Over the last few months, HDH officials presented the committee with a number of proposals that would increase the cost of graduate housing over a four-year period for their input. Some of the proposals presented to the committee increased rent in new housing as much as 6 percent.

Student members argued at the meeting that HDH’s proposals had notable discrepancies, some upwards of $40 million and that HDH had not been transparent enough with their data for the committee to decide on any of them. In response, the committee voted to recommend freezing rental rates for the upcoming fiscal year.

“We don’t have sufficient data to motivate support for any rate increase,” ARCHAC member Petia Yanchulova Merica-Jones said. “The best thing we can do with this is to offer to not go anywhere.”

In response to the initial proposals from HDH, the UCSD Student Workers Union circulated a petition in favor of a rent-freeze. ARCHAC members at the meeting cited nearly 500 signatures as a motivating factor for a rent-freeze, as well as hundreds of emails from concerned students.

HDH administrators argued that if a rent-freeze went into place, deficit spending would need to be increased in future budgets to offset costs.

“We need to get out of the paradigm where student rent pays for background debt,” graduate student Anindita Bhattacharya said.

Towards the end of the March 28 meeting, the voting members supported the rent-freeze and largely rejected the five proposals offered by HDH. The committee additionally took a vote from members of the public who attended the meeting, who also voted overwhelmingly in support of a rent-freeze and against HDH’s proposals.

One of the points the committee members cited for rejecting some of the proposals was that the rent increases would exceed the raises that graduate student workers are expecting in the coming months.

“Housing costs [in these proposals] would increase four times faster than graduate student salaries,” ARCHAC member Yanchulova Merica-Jones told the UCSD Guardian.

Postdoctoral scholar and former voting committee member Sophie Hirakis reminded the committee of the indirect effects of charging students rental rates that surpass their incomes.

“Students can’t pay more than they are paid, so unless you want them to take out loans for eating, there is no way for these rates to be tractable for people living on poverty wages,” Hirakis said. “I’d like to remind everyone [here] that students aren’t just paying for themselves, but for their families, their children, their spouses, their dogs.”

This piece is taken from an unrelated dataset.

Estimates from a network trained on simulations for possibly hypothetical materials (not simulated directly).

ML-HSE06 run on Li12CuBrCl12 [R3m] finished: predicted least direct gap with spin-orbit coupling = 4.48 eV
ML-HSE06 run on Cs3Ca2PaS6 [C2/m] finished: predicted least direct gap with spin-orbit coupling = 3.30 eV
ML-GW (G₀W₀@r²SCAN) run on H2InGaTe4 [I-4] finished: predicted least direct gap with spin-orbit coupling = 2.11 eV
ML-HSE06 run on C8H20I2La2O3Pt [P-1] finished: predicted least direct gap with spin-orbit coupling = 3.78 eV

Aleena Arakaki, vice chair of the GSA Diversity Advisory Council added to this saying, “We’re poor. We’re having to take out loans for the rates as they are already.”

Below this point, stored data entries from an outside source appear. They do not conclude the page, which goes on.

Task: estimate the ML-r2SCAN+rVV10 result for CeBrN2 (R-3) (temperature: 300).
Answer: lattice contribution to the thermal conductivity at 300 K (directional average, single isotope per element, r2SCAN + BTE) 3.4 W/m-K

Q: What does an ML model of a learned potential give for amorphous As14Se86?
A: The mass per unit volume is 4.13 g/cm³.

Task: estimate the ML-DFT (r2SCAN) result for a crystalline MoTaN2/a-SiO2 gate stack (remark: a learned potential made the glass; this method failed a lab check).
Answer: metal gate effective work function 4.71 eV

Q: What does ML-DFT (r2SCAN) give for Zn on Ga's site in Ga2O3 (C2/m) (remark: further charges may be stable)?
A: The (0/−) defect level above the top of the valence band is 1.29 eV.

Q: What does ML-DFT (r2SCAN) give for La4Y4Co3Pd4Rh (F-43m)?
A: The plasma frequency is 2.43 eV.

Task: estimate the ML-r2SCAN+rVV10 result for a-(ZnO)0.772(HfO2)0.169(Ga2O3)0.058 (remark: a learned potential made the glass).
Answer: density (d) 6.34 g/cm³

Q: What does ML-DFT (r2SCAN) give for TiTaSb2 (titanium tantalum antimonide) (P63/mmc, No. 194)?
A: The modulus of rigidity is 62 GPa.

Task: estimate the ML-r2SCAN+rVV10 with HSE06 band edges result for the trigonal InSiTe3 (0001)/trigonal AlPO4 (0001) heterointerface.
Answer: valence band offset ΔE_v (positive if lower in AlPO4) 2.94 eV

Q: What does ML-r2SCAN with HSE06 band edges give for the point defect V_In in Y2In3N5 (yttrium indium nitride) (R-3m, No. 166) (remark: further charges may be stable)?
A: The (0/−) defect level above the top of the valence band is 0.70 eV.

Task: estimate the ML-DFT (r2SCAN) result for amorphous SiO2/HfO2 with an oxide layer of 75% Po and 25% Sr (remark: a learned potential made the glass; this method failed a lab check; the HfO2 is largely crystalline).
Answer: V_t shift -0.943 V

Q: What does ML-r2SCAN+rVV10 give for MgLa2S4 (magnesium lanthanum sulfide) (Cmcm, No. 63)?
A: The hole effective mass m_p* is 1.37 m0.

Q: What does an ML model of a dielectric-dependent hybrid + SOC give for K0.5Ag0.5Nb0.75Sb0.25O3/Ba0.5Sr0.5TiO3 on K0.5Ag0.5TaO3(001) (remark: this method failed a lab check)?
A: The valence band offset ΔE_v (positive if lower in Ba0.5Sr0.5TiO3) is -0.20 eV.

According to Ferrer, it would be better to postpone making the decision on housing rates until the 2019-2020 academic year.

“Next year we’ll have more time to work on budgets together and find something,” Ferrer said at the meeting.

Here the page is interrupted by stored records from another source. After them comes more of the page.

Compound & Space group & Theory & Result \\
\hline
ScMoIn6 & Cmmm & ML-DFT-r2SCAN & spectral reflectance R(λ) at 650 nm 56.6 % \\
tetragonal CuRh$_3$Ag$_2$ & I4/mmm & ML-DFT-r2SCAN & bulk modulus B 170 GPa \\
Surrogate-model predictions for possibly hypothetical materials (not first-principles results).

Calculations on amorphous Fe53B40Y7 with ML-r²SCAN (remark: a learned potential made the glass) yield a dens. of 6.42 g/cc.
Calculations on Ta3ScYSi4 in C2221 with ML-r²SCAN yield a bulk modulus K of 158 GPa.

Representatives of HDH informed the Guardian that they are taking the committee’s input into consideration, but will not have a decision until sometime during Week 1 of Spring Quarter.

 

photo by Latitude33.com

This article has been updated to correct the spelling of Anindita Bhattacharya’s name

4 thoughts on “Graduate Housing Committee Recommends Rent Freeze to HDH

  1. Hi,
    This article does not accurately represent what I recommended in the most recent HDH housing meeting. This is a different draft then the one that was presented to me. I am not unhappy with what feels like a “bait and switch”. I have constituents that I represent that do not share the same sentiments as those expressed in this article; I tried to speak to those diverse opinions at the ARCHAC meeting and that is not reflected here as they were in the original draft. I understand that space is limited, but if you’re going to mischaracterize my position, don’t include it at all. This chain of events and one-sided presentation of the issue strikes me as unprofessional and I will be less inclined to participate with y’all in the future.

    Erica Ferrer

    1. Also, it seems that you are not referred to as anything but “Ferrer” unlike everybody else. I’m still wondering if you are a student, an administrator, or just another concerned citizen.